After setting environment, execute following commands to get google transcription bucket_name could be any string

#example value
  audio_file_path = "/home/bbb"
  audio_name = "audio"
  audio_content_type = "mp3"
  bucket_name = "mybucket"
  language_code = "en-US" #check this for language_code:https://github.com/silentflameCR/text-track-service

file = SpeechToText::GoogleS2T.google_storage(audio_file_path,audio_name,audio_content_type,bucket_name)
operation_name = SpeechToText::GoogleS2T.create_job(audio_name,audio_content_type,bucket_name,language_code)
data = SpeechToText::GoogleS2T.check_status(operation_name)
myarray = SpeechToText::GoogleS2T.create_array_google(data["results"])
SpeechToText::GoogleS2T.delete_google_storage(bucket_name,audio_name,audio_content_type)
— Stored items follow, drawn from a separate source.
DFT (LDA) run on ordered InP0.5As0.5 [P-4m2, #115], under biaxial strain of +2% in the (001) plane, other dimensions fixed finished: ΔE vs. the undeformed cell = 8.378 meV/atom, mean in-plane normal stress in the tension-positive convention = 2.518 GPa
MACE-MPA-0 (machine-learned potential) run on Ta5Nb2Ru7 [P4/mmm], +3% biaxial strain in the (001) plane finished: ΔE vs. the undeformed cell = 20.22 meV/atom, mean in-plane normal stress in the tension-positive convention = 4.815 GPa
DFT-PBEsol run on Sn3SeTe2 [P-3m1, #164], under biaxial strain of +2.4% in the (0001) plane, other dimensions fixed finished: ΔE vs. the undeformed cell = 11.12 meV/atom, mean in-plane normal stress in the tension-positive convention = 2.401 GPa
CHGNet 0.3.0 (machine-learned potential) run on MgZnAl4O8 [F-43m], +0.75% biaxial strain in the (111) plane finished: ΔE vs. the undeformed cell = 1.147 meV/atom, mean in-plane normal stress in the tension-positive convention = 2.403 GPa
rSCAN run on Si2GeSn [R3m], +2.4% uniaxial strain along [1-100] finished: ΔE vs. the undeformed cell = 5.132 meV/atom, σ (uniaxial, tension positive) = 2.795 GPa
DFT-PBE run on SnPtSe4, sheet, +3% biaxial strain in its plane finished: ΔE vs. the undeformed cell = 18.07 meV/atom, average in-plane stress (tensile positive) = 2.192 N/m
DFT (LDA) run on ordered Sc0.75Al0.25N [R-3m, #166], -1% uniaxial deformation along [11-20] finished: ΔE vs. the undeformed cell = 1.291 meV/atom, σ (uniaxial, tension positive) = -4.107 GPa
PET-OMat-S (machine-learned potential) run on cubic strontium titanate [Pm-3m, #221], under biaxial strain of +4.5% in the (001) plane, other dimensions fixed finished: ΔE vs. the undeformed cell = 54.54 meV/atom, mean in-plane normal stress in the tension-positive convention = 14.02 GPa
SevenNet-0 (machine-learned potential) run on TiTa [Cmmm], +3% biaxial strain in the (001) plane, other dimensions held finished: ΔE vs. the undeformed cell = 28.20 meV/atom, mean in-plane normal stress in the tension-positive convention = 8.039 GPa
DFT-PBE run on rhombohedral barium titanate [R3m, #160], (0001) in-plane biaxial strain of +2% finished: ΔE vs. the undeformed cell = 8.188 meV/atom, mean in-plane normal stress in the tension-positive convention = 4.876 GPa
MACE-MPA-0 (machine-learned potential) run on AlB2-type holmium diboride, (0001) in-plane biaxial strain of -1% finished: ΔE vs. the undeformed cell = 3.069 meV/atom, mean in-plane normal stress in the tension-positive convention = -4.264 GPa
DFT (LDA) run on nevskite (bismuth monoselenide), under biaxial strain of +1.5% in the (0001) plane, other dimensions fixed finished: ΔE vs. the undeformed cell = 4.553 meV/atom, mean in-plane normal stress in the tension-positive convention = 1.729 GPa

DFT results

Calculations on cubic ZrW3O8 in Pm-3m with r2SCAN+U yield a bulk modulus K of 292 GPa.

Calculations on Ni3Zn4Ge4 in P-43m with r²SCAN yield a bulk modulus K of 109 GPa.

Calculations on ε1-Cu3Ge with r²SCAN yield a bulk modulus K of 144 GPa.

With r²SCAN, we obtain for trigonal LiCa2C12As in P-3m1 a bulk modulus K of 127 GPa.

With r²SCAN, we obtain for hexagonal NiWN2 in P63/mmc a bulk modulus K of 296 GPa.

With r2SCAN+rVV10, we obtain for trigonal Ge5Te6Cl8 in P-3 a bulk modulus K of 14 GPa.

With r2SCAN+U, we obtain for Cr2TiV2O10 in P21/c a bulk modulus K of 127 GPa.

Calculations on monoclinic Sb2Se5 in P21 with r2SCAN+rVV10 yield a bulk modulus K of 11 GPa.

Calculations on cubic Li3MgPt4Te4 in P-43m with r2SCAN+rVV10 yield a bulk modulus K of 92 GPa.

Calculations on cubic BaHg in Pm-3m with r2SCAN+rVV10 yield a bulk modulus K of 30 GPa.

Calculations on trigonal MgGeTeO6 in P312 with r²SCAN yield a bulk modulus K of 204 GPa.

Calculations on Li3Y4MgSn4Bi4 in P-42m with r2SCAN+rVV10 yield a bulk modulus K of 52 GPa.

Calculations on tetragonal CdZnSi2As4 in I-4 with r²SCAN yield a bulk modulus K of 72 GPa.

Calculations on tetragonal Re2OsAl2 in I4/mmm with r²SCAN yield a bulk modulus K of 259 GPa.

With r²SCAN, we obtain for rhombohedral Ca7O6S in R-3 a bulk modulus K of 101 GPa.

With r²SCAN, we obtain for monoclinic Er2MoO6 in P2/c a bulk modulus K of 171 GPa.

Calculations on chalcopyrite InGaP2 in I-42d with r²SCAN yield a bulk modulus K of 77 GPa.

Calculations on monoclinic Y2B5 in P21/c with r²SCAN yield a bulk modulus K of 131 GPa.

Calculations on rhombohedral CaHfO3 in R3c with r²SCAN yield a bulk modulus K of 165 GPa.

Calculations on orthorhombic Li3Zr3Rh3Sn2Si in Imm2 with r2SCAN+rVV10 yield a bulk modulus K of 142 GPa.

With r²SCAN, we obtain for triclinic Mg5Ga6O14 in P-1 a bulk modulus K of 178 GPa.

Calculations on orthorhombic Rh6VO4(PO4)5 in Imm2 with r²SCAN yield a bulk modulus K of 119 GPa.

With r2SCAN+rVV10, we obtain for fülöppite (Pb3Sb8S15) a bulk modulus K of 27 GPa.

With r²SCAN, we obtain for monoclinic Cd2Zn3InGa4As5S5 in Pm a bulk modulus K of 68 GPa.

=>if service = mozilla_deepspeech

#example values
 audio = "/home/bbb/audio.wav" #audio should be in wav format
 server_url = "http://localhost:4000"

#function will make a http post request to server_url/deepspeech/createjob
jobID = SpeechToText::MozillaDeepspeechS2T.create_job(audio,server_url,jobdetails_json)

#function will make a http get request to server_url/deepspeech/checkstatus/"<jobID>"
status = SpeechToText::MozillaDeepspeechS2T.checkstatus(jobID,server_url)

#only if status == "completed"
data = SpeechToText::MozillaDeepspeechS2T.order_transcript(jobID,server_url)
myarray = SpeechToText::MozillaDeepspeechS2T.create_mozilla_array(data)

=>if service = speechmatics

#example values
  audio_file_path = "/home/bbb"
  audio_name = "audio"
  audio_content_type = "mp3"
  userID = "12345"  #provided by speechmetics
  authKey = "<authKey>" #provided by speechmatics
  jobID_json_file = "/home/bbb/audio/jobid.json" #method will create json file with job details
  model = "en-US" #check this for model:https://github.com/silentflameCR/text-track-service

jobID = SpeechToText::SpeechmaticsS2T.create_job(audio_file_path,audio_name,audio_content_type,userID,authKey,model,jobID_json_file)
wait_time = SpeechToText::SpeechmaticsS2T.check_job(userID,jobID,authKey)
#if wait_time is nil
data = SpeechToText::SpeechmaticsS2T.get_transcription(userID,jobID,authKey)
myarray = SpeechToText::SpeechmaticsS2T.create_array_speechmatic data

=>if service = 3playmedia,

#example values,
  audio = "/home/bbb/audio.mp3"
  name = "test1"
  api_Key = "<a_id_Key>" #provided by 3playmedia
  turnaround_level_id = 5 #could be any number between 1 to 6. simply means the level of priority. 1 means lowest priority.
  output_format_id = 139 #use 139 for vtt file and 7 for srt file
  jobID_json_file = "/home/bbb/audio/jobid.json" #method will create json file with job details
  vtt_file = "/home/bbb/vttfile.vtt"

job_id = SpeechToText::ThreePlaymediaS2T.create_job(api_key,audio_file,name,jobID_json_file)
transcript_id = SpeechToText::ThreePlaymediaS2T.order_transcript(api_key,job_id,turnaround_level_id)
status = SpeechToText::ThreePlaymediaS2T.check_status(api_key,transcript_id)
SpeechToText::ThreePlaymediaS2T.get_vttfile(api_key,output_format_id,transcript_id,vtt_file)

Final step: once you get the myarray, you can execute command to create vtt file

#example values
vtt_file_path = "/home/bbb"
vtt_file_name = "vttfile.vtt"

SpeechToText::Util.write_to_webvtt(vtt_file_path: "vtt_file_path", vtt_file_name: "vtt_file_name", myarray: myarray, start_time: "5")

NOTE: if you choose 3playmedia then you don't need to create myarray, you will directly get the vtt file

Development

After checking out the repo, run bin/setup to install dependencies. You can also run bin/console for an interactive prompt that will allow you to experiment.

To install this gem onto your local machine, run bundle exec rake install. To release a new version, update the version number in version.rb, and then run bundle exec rake release, which will create a git tag for the version, push git commits and tags, and push the .gem file to rubygems.org.

NOTE : After your changes execute this commands

  1. Build your gem file : 'gem build speech_to_text.gemspec'
  2. Install your gem file : 'gem install speech_to_text-0.1.2.gem' //replace the version number
  3. 'bundle install' //optional command

Contributing

Bug reports and pull requests are welcome on GitHub at https://github.com/[USERNAME]/speech_to_text.

License

The gem is available as open source under the terms of the MIT License.